I disagree with that. I think you learn so much more and understand so much more if you work with a horse that still needs to learn too. You will grow with the horse and it will actually teach you so much more than a "perfect" horse would teach you.... The well trained horse might do things by itself without getting the perfect signals and just does it as it is routine for the horse but the green or untrained horse needs to learn and associate your commands and requests. Of course I would recommend having an experienced horse person on with you at all times.
     
    07-09-2012, 05:12 PM
  #19
Yearling
You need to forget about the concept of "punishment." You don't PUNISH a horse: You train a horse. Training involves instant feedback for the horse's behavior. You show him that there are pleasant or unpleasant consequences for his behavior.
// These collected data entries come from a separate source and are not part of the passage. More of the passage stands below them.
[r²SCAN] Ba12Rh2Ag5 (C2/m): field gradient Vzz (Rh) = 3.07 ×10²¹ V/m², field gradient's asymmetry (Rh) = 0.79
[r²SCAN] Ca₂CoNZn (#123): interband ε2 (3 eV) = 8.1, interband ε2 (5 eV) = 4.9
[r²SCAN] AgCu8Se6 (R-3): unscreened plasma energy of free electrons = 2.47 eV, least unscreened plasma energy over polarisations = 1.57 eV, lowest plasmon = 16.29 eV, sunlight absorbed by an opaque piece = 67 %, daylight through a 10 nm film = 62 %, width of hyperbolic range = 0.00 eV
[r²SCAN] N₂Sn₃Sr₉ (#164): mean Bader charge (Sr) = 1.27 e, mean Bader charge (Sn) = -2.35 e, mean Bader charge (N) = -2.00 e
[r²SCAN] AlCu₂Zn₄ (#65): volume = 13 Å³ per atom
[HSE] MgZnSe2 (Pnma): calculated least direct gap = 3.13 eV, calculated band gap with spin-orbit coupling = 3.07 eV
[r2SCAN + SOC] ordered MnHf₀.₅Ti₀.₅O₃ (#146): magnetic anisotropy constant = -0.18 MJ/m³, magnetic anisotropy energy = -0.065 meV per magnetic atom
[r²SCAN] MnPt3Zn2 (P4/mmm): resistivity times mean free path along worst axis = 21.1 ×10⁻¹⁶ Ω m²
[r²SCAN] Au₄Ca₃Ga₂In₂ (#164): unscreened plasma energy of free electrons = 4.82 eV, least unscreened plasma energy over polarisations = 4.50 eV, lowest plasmon = 11.44 eV, plasmonic quality −ε1/ε2 at 633 nm = 0.12, sunlight absorbed by an opaque piece = 38 %, daylight through a 10 nm film = 25 %
[r2SCAN+rVV10] Dy₃NpRb₃S₈ (#166) (remark: 4f levels left out): calculated least direct gap = 1.61 eV
[r²SCAN] MgPd₄Pt (#65): interband ε2 (0.5 eV) = 107, interband ε2 (0.75 eV) = 68, interband ε2 (1 eV) = 54, interband ε2 (1.25 eV) = 44, interband ε2 (1.5 eV) = 32, interband ε2 (2 eV) = 19
[r²SCAN] AsNb₂Ta (#82): interband ε2 (0.5 eV) = 88, interband ε2 (0.75 eV) = 66, interband ε2 (1 eV) = 52, interband ε2 (1.25 eV) = 38, interband ε2 (1.5 eV) = 35, interband ε2 (2 eV) = 25
[r²SCAN] CoMn₄N₂Zn (#187): largest spin moment within a sphere = 3.02 μB
[r²SCAN] Ag₆La₂Zn₃ (#189): electrons per atom (filled shells, La 5d) = 2.5, band centre from the Fermi level (filled shells, La 5d) = -1.99 eV, electrons per atom (filled shells, La 4f) = 0.1, band centre from the Fermi level (filled shells, La 4f) = -1.75 eV, electrons per atom (filled shells, Ag 4d) = 9.8, band centre from the Fermi level (filled shells, Ag 4d) = -4.97 eV
[r2SCAN+rVV10 shifted to the HSE06 gap] AgC₁₂N₂H₈Cl (#5): refractive index at 589 nm (at 44° from c) = 1.64, refractive index at 589 nm (along b) = 2.10, refractive index at 589 nm (at 25° from a) = 2.34
[r2SCAN + SOC] Br₈Ga₃K (#12): valence spin splitting = 0.00 meV, valence spin splitting coefficient α = 0.00 eV Å, conduction spin splitting = 0.00 meV, conduction spin splitting coefficient α = 0.00 eV Å
[r²SCAN] Ga₃Ti₂V₂ (#65): absorption of a small sphere in water (400 to 700 nm) = 14 μm²/μm³, absorption of a small sphere in water (700 to 1350 nm) = 5.0 μm²/μm³
[r²SCAN] B₄Co₁₁Lu₃ (#191): formation energy = -0.3 eV per atom
[r²SCAN] Mn4FeCo3 (Immm): elastic constant (C11) = 218 GPa, elastic constant (C12) = 112 GPa, elastic constant (C13) = 117 GPa, elastic constant (C22) = 292 GPa, elastic constant (C23) = 47.1 GPa, elastic constant (C33) = 293 GPa
[r²SCAN] Na3Cd2AuO6 (C2/m): mean Bader charge (Na) = 0.87 e, mean Bader charge (Cd) = 1.24 e, mean Bader charge (Au) = 1.62 e, mean Bader charge (O) = -1.12 e
[r2SCAN + SOC] CoGa₄Ir₅ (#123): orbital moments (spins along c, Co) = 0.030 μB, orbital moments (spins along a, Co) = 0.067 μB
[r²SCAN] CuNaSe (#129): field gradient Vzz (Na) = 0.037 ×10²¹ V/m², field gradient's asymmetry (Na) = 0.00, quadrupole coupling size (Na) = 0.093 MHz, highest NQR line (Na) = 0.046 MHz, field gradient Vzz (Cu) = -0.36 ×10²¹ V/m², field gradient's asymmetry (Cu) = 0.00
[r2SCAN+rVV10] beta-Bi₂Rh: states at Fermi level with spin-orbit coupling = 0.20 per eV per atom
[r²SCAN] Al₄La₂Pd₃Si (#115): width of hyperbolic range = 0.00 eV, mean interband ε2 from 800 to 2500 nm = 38
[r²SCAN] CaCu4Zn4 (I4/m): colour CIELAB (L*) = 89, colour CIELAB (a*) = -1, colour CIELAB (b*) = 15, colour CIELAB (C*) = 15
[r2SCAN+rVV10] Br₆CsMgTl (#149): nearest neighbours (Mg–Br) = 2.67 Å, nearest neighbours (Tl–Br) = 2.76 Å, nearest neighbours (Cs–Br) = 3.57 Å
[HSE] CeCu₂O₁₀RuSr₂Y (#107): calculated least direct gap = 1.25 eV
[r²SCAN] Ca₃IrZn₂ (#62): volume = 26 Å³ per atom
[r²SCAN] GePt₂SbSr (#11): width of hyperbolic range = 0.00 eV, mean interband ε2 from 800 to 2500 nm = 33
[r²SCAN] Ge₂In₂La₅ (#64): states at the Fermi level = 0.87 per eV per atom
[r2SCAN+U shifted to the HSE06 gap] CoVO4 (Cmcm): refractive index at 589 nm (along a) = 2.37, refractive index at 589 nm (along b) = 2.49, refractive index at 589 nm (along c) = 2.46
[r²SCAN] Mn8Co2C (Pmmm): electrons per atom (filled shells, Mn 3d) = 5.6, band centre from the Fermi level (filled shells, Mn 3d) = -3.21 eV, electrons per atom (filled shells, Co 3d) = 7.8, band centre from the Fermi level (filled shells, Co 3d) = -2.36 eV, electrons per atom (filled shells, C 2p) = 3.6, band centre from the Fermi level (filled shells, C 2p) = -4.63 eV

But NONE of these consequences can be delayed or the horse will not link what happened with the triggering event. If you don't understand this BASIC concept of horsemanship, than handling this horse might be a bigger challenge than you anticipated and you might be in over your head.
     
    07-09-2012, 06:13 PM
  #20
Weanling
Understanding horses behavior is not something that anyone just instantly learns. Time spent with horses and working with them will help you better understand how they work. I am currently working with a client who is similar to you in that they are new to horses and are wanting to be the leader. I am currently teaching her how to properly work their horse from the ground and then I will move onto teach them how to properly handle a horse under saddle. The key thing to take from this is I am a experienced trainer helping a inexperienced person in person. I think it would be best for you to learn hands on with/from someone who can help you as taking on a horse can be challenging at times and it can be over your head if you don't have help. Have someone teach you the right way to do things so you do not teach your horse any bad habits. I would rather work with a horse who knows nothing than one who has been mishandled.